• Description of the task: Each record below must be written out again in exactly the same form.

• Records supplied:
We ran PET-OMat-S (machine-learned potential) on a neutral missing Ni atom (VNi) (next to 6 Co, 3 In and 2 Sb) in Co2Ni2InSb [P-6m2, hexagonal] (36-atom supercell, elemental reference states) (remark: not the ground state) and found that its defect formation enthalpy ΔHf is -0.4 eV.

When a substitutional P impurity at the N site (PN) (4-fold site) in Nb4N5 [I4/m, tetragonal] (doped with 20% phosphorus) is calculated with v2-sregTM, the N(E) within ~0.4 eV of EF is 0.451 states/eV per atom.

When neutral Al on the Sc site (AlSc) in ScCoAl5 [P4/mmm, tetragonal] (28-atom supercell) is calculated with r2SCAN+rVV10, the N(E) within ~0.4 eV of EF is 0.368 states/eV per atom.

When a neutral missing Ru atom (VRu) in Mn2RuZnN [P4/mmm, tetragonal] (40-atom supercell) is calculated with PBEsol+DMFT, the largest persistent d-electron local moment in the paramagnet is 3.080 μ_B and the maximum instantaneous local moment of a d shell is 3.353 μ_B.

We ran r2SCAN on a substitutional Fe impurity at the Te site (FeTe) (site 1 of 5) in Ga7Te10 [R32, rhombohedral] (1 out of 20) and found that its theoretical largest eigenvalue gap in the neighborhood of the Fermi level is 0.352 eV and its theoretical electronic gap between occupied and empty levels is 0.352 eV.

We ran r2SCAN on the Al2CO(110) surface [I-42d, tetragonal] (7.8 Å thick layer) and found that its VBM depth below vacuum is 5.0 eV.

When the (100) surface of CsMgBi [P4/nmm] (5.0 Å film) is calculated with TM (remark: doubtful: it includes the strain energy of another functional's geometry), the surface energy γ is 0.4 J/m2.

When a sheet of SiSSe [P21/c, monoclinic] (1 monolayer) is calculated with r2SCAN+D3(BJ), the conduction band minimum below the vacuum level is 3.2 eV.

When Ti substituting for Y (9-fold site) in Y2I3 [C2/m] (1 in 12) is calculated with rVV10, the substitution energy is 1.6 eV.

When ScGa2AlN4 [Amm2, orthorhombic] is calculated with r2SCAN, the lattice parameter along the a axis is 3.225 Å, the cell length b is 6.513 Å and the length of lattice vector c is 9.062 Å.

When the NaBGeO4(100) surface [I-4, tetragonal] (4.8 Å thick layer) is calculated with HSE06, the theoretical band gap is 5.9 eV.

We ran HSE06+D3 on a sheet of TiP2O6F2 [P-3m1, trigonal] (thickness of 2 layers) and found that its conduction band minimum below the vacuum level is 4.9 eV.

We ran PBEsol on neutral As on the P site (AsP) (next to 4 In) in In5GaP2As4 [P3m1, trigonal] (36-atom supercell, elemental reference states) and found that its defect formation enthalpy ΔHf is 0.0 eV.

We ran PBEsol on the MgZnO2(001) surface [I41/amd, tetragonal] (6.4 Å thick layer) and found that its VBM depth below vacuum is 4.5 eV.

We ran r2SCAN on a substitutional Ag impurity at the Mg site (AgMg) (site 1 of 3) in Mg3CdZn4S8 [P3m1, trigonal] (1 out of 9) and found that its substitution energy is 4.2 eV.

Experimentally, undoped CuGaO2 (R-3m) has a band gap of 2.55 eV (powder, optical absorption). We ran PBEsol on Au substituting for Ga in delafossite CuGaO2 [R-3m] (14.3% Au) and found that its theoretical largest eigenvalue gap in the neighborhood of the Fermi level is 0.319 eV and its theoretical electronic gap between occupied and empty levels is 0.319 eV.

When Ti3Nb2Ru5 [P-1, triclinic] is calculated with PBEsol, the N(E) within ~0.4 eV of EF is 0.702 states/eV per atom.

When a neutral H interstitial in NiRhF6 [P312] (24-atom cell) is calculated with r2SCAN, the theoretical largest eigenvalue gap in the neighborhood of the Fermi level is 1.648 eV and the theoretical electronic gap between occupied and empty levels is 0.000 eV.

When the (100) surface of In4AlAs2Sb3 [Imm2] (6.6 Å film) is calculated with r2SCAN, the surface energy γ is 0.5 J/m2.

When Bi substituting for Se in BaAg2SiSe2Te2 [C2] (1 in 8) is calculated with optB88-vdW, the theoretical largest eigenvalue gap in the neighborhood of the Fermi level is 0.517 eV and the theoretical electronic gap between occupied and empty levels is 0.000 eV.

We ran HSE06 on GaNbO4 [C2/m, monoclinic] and found that its theoretical band gap is 5.2 eV.

When a sheet of Ca2MnBr6 [C2/m, monoclinic] (1 monolayer) is calculated with rVV10, the VBM depth below vacuum is 6.4 eV.

We ran r2SCAN on the LaPtAuAl2(100) surface [P4/nmm, tetragonal] (8.7 Å thick layer) and found that its N(E) within ~0.2 eV of EF is 0.601 states/eV per atom.

When the FeB2(10-10) surface [P63/mmc, hexagonal] (4.8 Å thick layer) is calculated with optPBE-vdW (remark: doubtful: it includes the strain energy of another functional's geometry), the surface energy γ is 2.5 J/m2.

• Exercise output:
We ran PET-OMat-S (machine-learned potential) on a neutral missing Ni atom (VNi) (next to 6 Co, 3 In and 2 Sb) in Co2Ni2InSb [P-6m2, hexagonal] (36-atom supercell, elemental reference states) (remark: not the ground state) and found that its defect formation enthalpy ΔHf is -0.4 eV.

When a substitutional P impurity at the N site (PN) (4-fold site) in Nb4N5 [I4/m, tetragonal] (doped with 20% phosphorus) is calculated with v2-sregTM, the N(E) within ~0.4 eV of EF is 0.451 states/eV per atom.

When neutral Al on the Sc site (AlSc) in ScCoAl5 [P4/mmm, tetragonal] (28-atom supercell) is calculated with r2SCAN+rVV10, the N(E) within ~0.4 eV of EF is 0.368 states/eV per atom.

When a neutral missing Ru atom (VRu) in Mn2RuZnN [P4/mmm, tetragonal] (40-atom supercell) is calculated with PBEsol+DMFT, the largest persistent d-electron local moment in the paramagnet is 3.080 μ_B and the maximum instantaneous local moment of a d shell is 3.353 μ_B.

We ran r2SCAN on a substitutional Fe impurity at the Te site (FeTe) (site 1 of 5) in Ga7Te10 [R32, rhombohedral] (1 out of 20) and found that its theoretical largest eigenvalue gap in the neighborhood of the Fermi level is 0.352 eV and its theoretical electronic gap between occupied and empty levels is 0.352 eV.

We ran r2SCAN on the Al2CO(110) surface [I-42d, tetragonal] (7.8 Å thick layer) and found that its VBM depth below vacuum is 5.0 eV.

When the (100) surface of CsMgBi [P4/nmm] (5.0 Å film) is calculated with TM (remark: doubtful: it includes the strain energy of another functional's geometry), the surface energy γ is 0.4 J/m2.

When a sheet of SiSSe [P21/c, monoclinic] (1 monolayer) is calculated with r2SCAN+D3(BJ), the conduction band minimum below the vacuum level is 3.2 eV.

When Ti substituting for Y (9-fold site) in Y2I3 [C2/m] (1 in 12) is calculated with rVV10, the substitution energy is 1.6 eV.

When ScGa2AlN4 [Amm2, orthorhombic] is calculated with r2SCAN, the lattice parameter along the a axis is 3.225 Å, the cell length b is 6.513 Å and the length of lattice vector c is 9.062 Å.

When the NaBGeO4(100) surface [I-4, tetragonal] (4.8 Å thick layer) is calculated with HSE06, the theoretical band gap is 5.9 eV.

We ran HSE06+D3 on a sheet of TiP2O6F2 [P-3m1, trigonal] (thickness of 2 layers) and found that its conduction band minimum below the vacuum level is 4.9 eV.

We ran PBEsol on neutral As on the P site (AsP) (next to 4 In) in In5GaP2As4 [P3m1, trigonal] (36-atom supercell, elemental reference states) and found that its defect formation enthalpy ΔHf is 0.0 eV.

We ran PBEsol on the MgZnO2(001) surface [I41/amd, tetragonal] (6.4 Å thick layer) and found that its VBM depth below vacuum is 4.5 eV.

We ran r2SCAN on a substitutional Ag impurity at the Mg site (AgMg) (site 1 of 3) in Mg3CdZn4S8 [P3m1, trigonal] (1 out of 9) and found that its substitution energy is 4.2 eV.

Experimentally, undoped CuGaO2 (R-3m) has a band gap of 2.55 eV (powder, optical absorption). We ran PBEsol on Au substituting for Ga in delafossite CuGaO2 [R-3m] (14.3% Au) and found that its theoretical largest eigenvalue gap in the neighborhood of the Fermi level is 0.319 eV and its theoretical electronic gap between occupied and empty levels is 0.319 eV.

When Ti3Nb2Ru5 [P-1, triclinic] is calculated with PBEsol, the N(E) within ~0.4 eV of EF is 0.702 states/eV per atom.

When a neutral H interstitial in NiRhF6 [P312] (24-atom cell) is calculated with r2SCAN, the theoretical largest eigenvalue gap in the neighborhood of the Fermi level is 1.648 eV and the theoretical electronic gap between occupied and empty levels is 0.000 eV.

When the (100) surface of In4AlAs2Sb3 [Imm2] (6.6 Å film) is calculated with r2SCAN, the surface energy γ is 0.5 J/m2.

When Bi substituting for Se in BaAg2SiSe2Te2 [C2] (1 in 8) is calculated with optB88-vdW, the theoretical largest eigenvalue gap in the neighborhood of the Fermi level is 0.517 eV and the theoretical electronic gap between occupied and empty levels is 0.000 eV.

We ran HSE06 on GaNbO4 [C2/m, monoclinic] and found that its theoretical band gap is 5.2 eV.

When a sheet of Ca2MnBr6 [C2/m, monoclinic] (1 monolayer) is calculated with rVV10, the VBM depth below vacuum is 6.4 eV.

We ran r2SCAN on the LaPtAuAl2(100) surface [P4/nmm, tetragonal] (8.7 Å thick layer) and found that its N(E) within ~0.2 eV of EF is 0.601 states/eV per atom.

When the FeB2(10-10) surface [P63/mmc, hexagonal] (4.8 Å thick layer) is calculated with optPBE-vdW (remark: doubtful: it includes the strain energy of another functional's geometry), the surface energy γ is 2.5 J/m2.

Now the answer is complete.